Check each statement against the text about the E3 Harelbeke and the Gent–Wevelgem, and answer yes if it agrees or no if it does not, quoting the deciding words of the text each time. 1. The E3 Harelbeke usually takes place on the first Friday of March. 2. The E3 Harelbeke starts and finishes in the same city. 3. The nickname of the Gent–Wevelgem is the Wind Classic.

━━ PASSAGE SHOWN

The Gent–Wevelgem lost some of its prestige due to the easiness of the route compared to others. The E3 Harelbeke is gaining popularity, as its difficulty makes it the perfect preparation for the Ronde and Roubaix.
E3 Harelbeke (E3 Saxo Bank Classic)
The E3 Harelbeke, known as the E3 Saxo Bank Classic, usually takes place on the last Friday of March. It marks the start of the Flemish Cycling Week. While it is the second of the Cobblestone races, it is the first of the Classics.
As the E3 is the most similar race to the Tour of Flanders, it is more popular than the Gent–Wevelgem. The race begins and ends in Harelbeke, a city in Belgian West Flanders province.
The race is 203km long, and it is shorter than the Tour of Flander. However, it shares a lot of roads and hills as the latter, thus its popularity. Wout van Aert managed to defend his title from last year.
The Gent–Wevelgem is the second of the Cobblestone Classics. It earns its nickname the Wind Classic, due to its early season date. The race is set for the end of March, only a few days after the E3. During the race, racers are often met with rain and wind, making the race more challenging.

━━━━
━━ SUPPLIED DATA

Calculated properties

Within r2SCAN+U, tetragonal K2CuFeF6 (space group I4/mmm, No. 139) (remark: the magnetic order is undecided) is found to have a maximum local magnetic moment of 3.36 μB and a spontaneous magnetization of 0.00 T.

Measurements on Cs2NiMnF6 (R-3m) find a saturation moment per atom of 0.24 μB (12R). Within r²SCAN, rhombohedral Cs2NiMnF6 (space group R-3m, No. 166) is found to have a maximum local magnetic moment of 4.20 μB, a spontaneous magnetization of 0.36 T and an energy of the lowest non-ferromagnetic order relative to the ferromagnetic state of -41 meV per magnetic atom.

Within r2SCAN+U+rVV10, monoclinic MnRuBr5 (space group C2/m, No. 12) is found to have a maximum local magnetic moment of 4.50 μB, a spontaneous magnetization of 0.00 T and an energy of the lowest non-ferromagnetic order relative to the ferromagnetic state of -4 meV per magnetic atom.

monoclinic Mn2Hg15O3 (space group C2/m, No. 12) was studied in r²SCAN, where its maximum local magnetic moment equals 3.39 μB, its spontaneous magnetization equals 0.00 T, its modulus of the electron spin polarization P(EF) equals 0.0 % and its energy of the lowest non-ferromagnetic order relative to the ferromagnetic state equals -25 meV per magnetic atom.

orthorhombic CaMnCo4 (space group Cmmm, No. 65) was studied in r²SCAN, where its maximum local magnetic moment equals 3.72 μB, its spontaneous magnetization equals 1.40 T, its modulus of the electron spin polarization P(EF) equals 45 % and its energy of the lowest non-ferromagnetic order relative to the ferromagnetic state equals 108 meV per magnetic atom.

Within r²SCAN, monoclinic Cu3Mn3O8 (space group C2/m, No. 12) is found to have a maximum local magnetic moment of 2.72 μB, a spontaneous magnetization of 0.66 T, a modulus of the electron spin polarization P(EF) of 100 % and an energy of the lowest non-ferromagnetic order relative to the ferromagnetic state of 13 meV per magnetic atom.

Within r2SCAN+U, Fe2F7 (space group Imma) is found to have a maximum local magnetic moment of 4.10 μB, a spontaneous magnetization of 0.09 T and an energy of the lowest non-ferromagnetic order relative to the ferromagnetic state of -52 meV per magnetic atom.

Within PBE+U, monoclinic Ba2CoSbO6 (space group C2/c, No. 15) is found to have a maximum local magnetic moment of 2.83 μB, a spontaneous magnetization of 0.00 T and an energy of the lowest non-ferromagnetic order relative to the ferromagnetic state of -73 meV per magnetic atom.

EuZnSbH (space group P4/nmm) was studied in r²SCAN, where its maximum local magnetic moment equals 6.66 μB, its spontaneous magnetization equals 1.01 T, its modulus of the electron spin polarization P(EF) equals 81 % and its energy of the lowest non-ferromagnetic order relative to the ferromagnetic state equals 6 meV per magnetic atom.

Within r²SCAN, triclinic MnVO3(AsO4) (space group P1, No. 1) is found to have a maximum local magnetic moment of 2.42 μB, a spontaneous magnetization of 0.00 T and an energy of the lowest non-ferromagnetic order relative to the ferromagnetic state of -7 meV per magnetic atom.

Cs6V2Cl5F7 (space group P4/mmm) was studied in r2SCAN+U (remark: the magnetic order is undecided), where its maximum local magnetic moment equals 1.50 μB and its spontaneous magnetization equals 0.09 T.

Within r²SCAN, rhombohedral ordered UAs0.5P0.5 (space group R-3m, No. 166) is found to have a maximum local magnetic moment of 2.29 μB, a spontaneous magnetization of 0.00 T, a modulus of the electron spin polarization P(EF) of 0.0 % and an energy of the lowest non-ferromagnetic order relative to the ferromagnetic state of -10 meV per magnetic atom.

monoclinic KMoCl3 (space group C2/m, No. 12) was studied in r2SCAN+U+rVV10, where its maximum local magnetic moment equals 2.77 μB and its spontaneous magnetization equals 0.00 T.

Within HSE06, monoclinic Nd2FeAlO6 (space group P21/c, No. 14) (remark: 4f moments left out) is found to have a maximum local magnetic moment of 4.03 μB, a spontaneous magnetization of 0.00 T and an energy of the lowest non-ferromagnetic order relative to the ferromagnetic state of -8 meV per magnetic atom.

Within r2SCAN+rVV10, monoclinic CsFeSeS (space group C2/m, No. 12) is found to have a maximum local magnetic moment of 3.26 μB and a spontaneous magnetization of 0.00 T.

Cs2MnVF6 (space group Fm-3m) was studied in r²SCAN, where its maximum local magnetic moment equals 4.28 μB, its spontaneous magnetization equals 0.15 T and its energy of the lowest non-ferromagnetic order relative to the ferromagnetic state equals -6 meV per magnetic atom.

orthorhombic FeAl3O6 (space group Pna21, No. 33) was studied in r2SCAN+U, where its maximum local magnetic moment equals 3.89 μB, its spontaneous magnetization equals 0.00 T and its energy of the lowest non-ferromagnetic order relative to the ferromagnetic state equals -4 meV per magnetic atom.

As measured, LiMnO2 (Pmmn) has an ordered moment of 3.69 μB (for Mn, at 11 K, by neutron diffraction, on a powder). Within r2SCAN+U+rVV10, monoclinic lithium manganese dioxide (space group Cm, No. 8) is found to have a maximum local magnetic moment of 3.29 μB, a spontaneous magnetization of 0.00 T and an energy of the lowest non-ferromagnetic order relative to the ferromagnetic state of -59 meV per magnetic atom.

K2LaIrO6 (space group Fm-3m) was studied in r²SCAN, where its maximum local magnetic moment equals 0.69 μB, its spontaneous magnetization equals 0.00 T, its modulus of the electron spin polarization P(EF) equals 0.0 % and its energy of the lowest non-ferromagnetic order relative to the ferromagnetic state equals -20.7 meV per magnetic atom.

rhombohedral Y8Ge3I8 (space group R-3m, No. 166) was studied in r2SCAN+rVV10 (remark: the magnetic order is undecided), where its maximum local magnetic moment equals 0.05 μB, its spontaneous magnetization equals 0.02 T, its modulus of the electron spin polarization P(EF) equals 34 % and its energy of the lowest non-ferromagnetic order relative to the ferromagnetic state equals 1 meV per magnetic atom.

Within r2SCAN+rVV10, Cs2GdGaSe4 (space group Fddd) is found to have a maximum local magnetic moment of 6.99 μB, a spontaneous magnetization of 0.19 T and an energy of the lowest non-ferromagnetic order relative to the ferromagnetic state of 0.0 meV per magnetic atom.

Within r²SCAN, orthorhombic vanadium(II) iodide (space group Pnma, No. 62) is found to have a maximum local magnetic moment of 2.69 μB, a spontaneous magnetization of 0.36 T and an energy of the lowest non-ferromagnetic order relative to the ferromagnetic state of 3 meV per magnetic atom.

Within r²SCAN, rhombohedral LaNi8 (space group R-3m, No. 166) is found to have a maximum local magnetic moment of 0.93 μB, a spontaneous magnetization of 0.41 T, a modulus of the electron spin polarization P(EF) of 64 % and an energy of the lowest non-ferromagnetic order relative to the ferromagnetic state of 18 meV per magnetic atom.

tetragonal EuInN (space group P4/nmm, No. 129) was studied in r²SCAN, where its maximum local magnetic moment equals 6.45 μB, its spontaneous magnetization equals 1.35 T, its modulus of the electron spin polarization P(EF) equals 84 % and its energy of the lowest non-ferromagnetic order relative to the ferromagnetic state equals 4 meV per magnetic atom.

Within r²SCAN, CsRu(AsO4)2 (space group C2/m) is found to have a maximum local magnetic moment of 1.51 μB, a spontaneous magnetization of 0.00 T and an energy of the lowest non-ferromagnetic order relative to the ferromagnetic state of -52.6 meV per magnetic atom.

Within r²SCAN, tetragonal KFe2N2 (space group I4/mmm, No. 139) (remark: the magnetic order is undecided) is found to have a maximum local magnetic moment of 2.22 μB, a spontaneous magnetization of 0.00 T, a modulus of the electron spin polarization P(EF) of 0.0 % and an energy of the lowest non-ferromagnetic order relative to the ferromagnetic state of -1.3 meV per magnetic atom.

Sr2FeNbO6 (space group P4/mbm) was studied in r2SCAN+U, where its maximum local magnetic moment equals 3.90 μB, its spontaneous magnetization equals 0.00 T and its energy of the lowest non-ferromagnetic order relative to the ferromagnetic state equals -220 meV per magnetic atom.

Within r2SCANh, monoclinic CuMnO(PO4) (space group C2/c, No. 15) is found to have a maximum local magnetic moment of 3.34 μB, a spontaneous magnetization of 0.41 T and an energy of the lowest non-ferromagnetic order relative to the ferromagnetic state of -17 meV per magnetic atom.

Within PBE, monoclinic CeCrTaO6 (space group Cm, No. 8) is found to have a maximum local magnetic moment of 2.14 μB, a spontaneous magnetization of 0.29 T and an energy of the lowest non-ferromagnetic order relative to the ferromagnetic state of 3 meV per magnetic atom.

NiCo2ReO6 (space group R3) was studied in r2SCAN+U, where its maximum local magnetic moment equals 2.55 μB, its spontaneous magnetization equals 0.34 T, its modulus of the electron spin polarization P(EF) equals 100 % and its energy of the lowest non-ferromagnetic order relative to the ferromagnetic state equals -14 meV per magnetic atom.

trigonal RbCrTe2 (space group P-3m1, No. 164) was studied in r2SCAN+rVV10 (remark: the magnetic order is undecided), where its maximum local magnetic moment equals 3.24 μB, its spontaneous magnetization equals 0.00 T and its energy of the lowest non-ferromagnetic order relative to the ferromagnetic state equals -1 meV per magnetic atom.

Within r²SCAN, monoclinic Li2Fe2OSe3 (space group C2, No. 5) is found to have a maximum local magnetic moment of 3.27 μB, a spontaneous magnetization of 0.00 T and an energy of the lowest non-ferromagnetic order relative to the ferromagnetic state of -432.1 meV per magnetic atom.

━━━━

*EXPECTED ANSWER:*
1. No: "usually takes place on the last Friday of March".
2. Yes: "The race begins and ends in Harelbeke, a city in Belgian West Flanders province."
3. Yes: "It earns its nickname the Wind Classic".